The third element of a human rights-based approach to climate change would involve Comprehensive Overseas Adaptive Support. As Archbishop Desmond Tutu points out, the current ‘special’ and limited initiatives to foster ‘environmental projects’ in developing economies have done little to ameliorate a pattern of ‘adaptation apartheid’ whereby the world’s disadvantaged risk bearing the brunt of the environmental costs created by the world’s wealthy. A focus on overseas adaptation would not only seek greater equality with a focus on human rights but would also limit threats to human security posed by climate change. As found by the Fragile States Index, climate change’s stresses on natural resources can degrade a nation’s capacity to govern and claim legitimacy. In this way, climate change crises can easily manifest into geopolitical conflicts over scarce resources and human rights threats as proven by conflicts in Somalia, Ethiopia, and Sudan. Currently, Australia contributes $7.5 million to developing economies for climate change purposes as part of its commitments in the UNFCCC. However, to systematically limit the possibility of climate-related political extremism accelerating into global security threats, Australia and its Western partners need to adopt poverty reduction strategies to improve the quality of life of global citizens. The long-term, collaborative environmental sponsorship strategies would encourage methods of ‘sustainable catch up’ rather than the current pattern of fossil-fuelled modernization which exacerbates cumulative global GHG levels and aggravates resource wars.

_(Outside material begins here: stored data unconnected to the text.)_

Al -11.367 -11.451 2.451
S -13.312 -4.274 2.937
S -1.805 -4.275 2.936
S -11.445 -13.648 3.102
S -3.672 -13.646 3.101
S 0.001 -13.603 3.068
S -11.413 -7.324 3.142
S -3.703 -7.325 3.142
S -9.326 -10.855 3.172
S -5.792 -10.855 3.172
S -13.188 -10.484 3.163
S -1.928 -10.486 3.162
S 0.001 -7.404 3.21
S -9.344 -4.516 3.172
S -5.774 -4.518 3.171
Ca -7.559 -13.022 4
Ca -7.559 -6.736 4.004
Al -9.371 -10.355 5.35
Al -5.747 -10.355 5.349
Al -11.365 -13.553 5.385
Al -3.752 -13.553 5.385
Al -11.342 -7.282 5.427
Al -3.775 -7.281 5.426
Al -9.378 -4.064 5.361
Al -5.74 -4.064 5.36
S -9.374 -14.431 5.891
S -5.744 -14.43 5.891
S -9.355 -8.186 5.889
S -5.762 -8.186 5.887
S -13.32 -14.225 6.204
S -1.797 -14.224 6.204
S -11.226 -11.404 6.181
S -3.892 -11.404 6.179
S -7.559 -11.345 6.208
S -13.31 -7.932 6.223
S -1.807 -7.931 6.223
S -11.227 -5.12 6.182
S -7.559 -5.061 6.202
S -3.89 -5.118 6.18
Ca 0.002 -12.038 6.963
Ca -15.119 -5.772 7.058
Al -13.296 -14.705 8.394
Al -1.821 -14.704 8.393
Al -13.295 -8.437 8.412
Al -1.823 -8.436 8.411
Al -11.322 -11.518 8.475
Al -3.796 -11.519 8.473
Al -11.331 -5.24 8.482
Al -3.787 -5.24 8.481
S -13.314 -16.868 8.918
S -1.804 -16.868 8.917
S -13.313 -10.62 8.89
S -1.805 -10.62 8.888
S -11.43 -13.677 9.235
S -3.689 -13.678 9.234
S 0.001 -13.697 9.204
S 0.001 -7.458 9.235
S -11.409 -7.405 9.2
S -3.709 -7.405 9.199
S -9.361 -17.092 9.271
S -5.757 -17.092 9.271
S -9.34 -10.867 9.252
S -5.778 -10.868 9.251
Ca -7.559 -13.074 10.132
Ca -7.559 -6.765 10.075
Al -9.371 -10.357 11.439
Al -5.746 -10.357 11.438
Al -9.418 -16.669 11.48
Al -5.7 -16.669 11.479
Al -11.37 -7.357 11.529
Al -3.748 -7.357 11.528
Al -11.361 -13.579 11.551
Al -3.756 -13.578 11.55
S -9.322 -8.185 11.923
S -5.796 -8.186 11.922
S -9.376 -14.495 11.999
S -5.741 -14.495 11.998

One Ca vacancy (Al32Ca7S56, charge -1, atomic moments summing to 0.6 μB), loosely relaxed in r2SCAN:
95
Lattice="0 -12.5269 0 0 -6.2635 12.1283 -15.1202 0 0" pbc="T T T"
S -13.223 -2.005 0.048
S -1.896 -2.007 0.048
S -11.3 -11.421 0.136
S -7.559 -11.366 0.145
S -3.817 -11.421 0.135
S -11.24 -5.142 0.126
S -3.878 -5.143 0.125
S -13.331 -7.966 0.192
S -1.786 -7.964 0.191
S -7.559 -5.11 0.162
Ca 0.001 -5.756 1.032
Al -13.264 -2.17 2.245
Al -1.854 -2.171 2.246
Al -11.35 -11.447 2.445
Al -3.766 -11.448 2.444
Al -13.303 -8.454 2.389
Al -1.814 -8.454 2.388
Al -11.342 -5.184 2.43
Al -3.776 -5.186 2.429
S 0.001 -13.616 2.949
S -13.323 -4.298 2.935
S -1.795 -4.299 2.936
S -11.424 -13.647 3.114
S -3.694 -13.648 3.114
S -13.205 -10.518 3.138
S -1.91 -10.519 3.134
S -11.425 -7.343 3.145
S -3.693 -7.345 3.144
S -9.323 -10.85 3.177
S -5.793 -10.849 3.177
S 0.001 -7.416 3.204
S -9.349 -4.514 3.175
S -5.768 -4.515 3.174
Ca -7.558 -13.022 4.016
Ca -7.559 -6.738 4.007
Al -11.357 -13.542 5.41
Al -3.76 -13.541 5.409
Al -9.369 -10.349 5.359
Al -5.748 -10.349 5.358
Al -11.345 -7.288 5.434
Al -3.773 -7.288 5.433
Al -9.379 -4.066 5.368
Al -5.738 -4.066 5.367
S -9.375 -14.432 5.907
S -5.742 -14.432 5.908
S -9.356 -8.182 5.895
S -5.761 -8.181 5.895
S -13.341 -14.194 6.182
S -1.776 -14.192 6.181
S -11.235 -11.389 6.186
S -3.882 -11.389 6.185
S -7.558 -11.341 6.216
S -13.316 -7.946 6.226
S -1.802 -7.945 6.225
S -11.237 -5.12 6.175
S -7.558 -5.06 6.205
S -3.88 -5.12 6.174
Ca -15.118 -11.979 7.042
Ca 0.001 -5.779 7.066
Al -13.308 -14.699 8.381
Al -1.809 -14.699 8.38
Al -13.295 -8.432 8.415
Al -1.822 -8.432 8.414
Al -11.318 -11.512 8.481
Al -3.8 -11.511 8.48
Al -11.332 -5.228 8.476
Al -3.786 -5.228 8.474
S -13.318 -16.86 8.906
S -1.8 -16.86 8.904
S -13.3 -10.605 8.932
S -1.817 -10.605 8.931
S -11.437 -13.678 9.219
S -3.681 -13.677 9.218
S 0.001 -13.694 9.216
S 0.001 -7.455 9.249
S -11.409 -7.397 9.198
S -3.708 -7.398 9.198
S -9.36 -17.088 9.265
S -5.758 -17.09 9.264
S -9.338 -10.865 9.261
S -5.78 -10.866 9.26
Ca -7.559 -13.075 10.126
Ca -7.56 -6.763 10.067
Al -9.372 -10.364 11.447
Al -5.746 -10.363 11.446
Al -9.412 -16.657 11.469
Al -5.706 -16.657 11.469
Al -11.366 -13.581 11.538
Al -3.752 -13.581 11.536
Al -11.346 -7.33 11.512
Al -3.771 -7.329 11.512
S -9.329 -8.19 11.939
S -5.789 -8.189 11.939
S -9.38 -14.485 11.996
S -5.738 -14.485 11.994

One Al vacancy (Al31Ca8S56, charge -3), loosely relaxed in r2SCAN:
95
Lattice="0 -12.5269 0 0 -6.2635 12.1283 -15.1202 0 0" pbc="T T T"
S -3.895 -11.419 0.083
S -11.411 -11.347 0.092
S -1.774 -7.919 0.144
S -7.582 -5.092 0.117
S -3.88 -5.146 0.074
S -1.792 -1.766 0.071
S -7.653 -11.366 0.167
S -11.269 -5.149 0.174
S -13.257 -1.817 0.202
S -13.308 -7.985 0.304
Ca -15.016 -5.736 1.053
Ca -14.356 -11.792 1.255
Al -1.769 -8.43 2.345
Al -1.707 -2.151 2.259
Al -3.695 -11.523 2.382
Al -3.775 -5.23 2.387
Al -13.102 -2.157 2.432
Al -11.317 -5.228 2.503
Al -13.288 -8.515 2.554
S -1.726 -10.605 2.81
S -1.782 -4.327 2.826
S -13.294 -4.337 2.95
S -11.254 -13.674 3.148
S -3.597 -13.69 3.086
S -5.674 -10.876 3.148
S -3.674 -7.415 3.111
S -5.767 -4.62 3.099
S -15.02 -13.721 3.159
S -0.014 -7.362 3.21
S -9.311 -4.612 3.198
S -13.285 -10.518 3.263
S -11.387 -7.369 3.279
S -8.97 -10 3.374
Ca -8.006 -12.578 3.694
Ca -7.967 -7.24 4.119
Al -11.29 -13.581 5.349
Al -5.757 -10.454 5.345
Al -5.791 -4.144 5.271
Al -3.791 -13.637 5.374
Al -3.819 -7.337 5.399
Al -9.347 -4.08 5.379
Al -9.279 -10.19 5.507
Al -11.371 -7.259 5.571
S -5.767 -14.511 5.813
S -5.773 -8.286 5.889
S -9.324 -14.46 5.957
S -3.855 -11.466 6.143
S -11.153 -11.404 6.142
S -3.917 -5.176 6.146
S -1.798 -14.274 6.166
S -13.285 -14.18 6.209
S -7.545 -11.445 6.246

By humanizing the Climate issue, a human rights-based approach to climate change would concentrate on inclusion and equality. Thus, government policy would not only need to focus on transparency to improve the effectiveness of collaborative effort but would also hold greater accountability to their human rights and environmental commitments. Through re-identifying Climate Change as a Human Rights Issue, fostering a National Reflection of International Commitments and promoting Comprehensive Overseas Adaptive Support, a humanitarian approach to climate degradation provides sustainable methods of growth and global cooperation to secure the quality of life for global citizens and the future prospects for coming generations.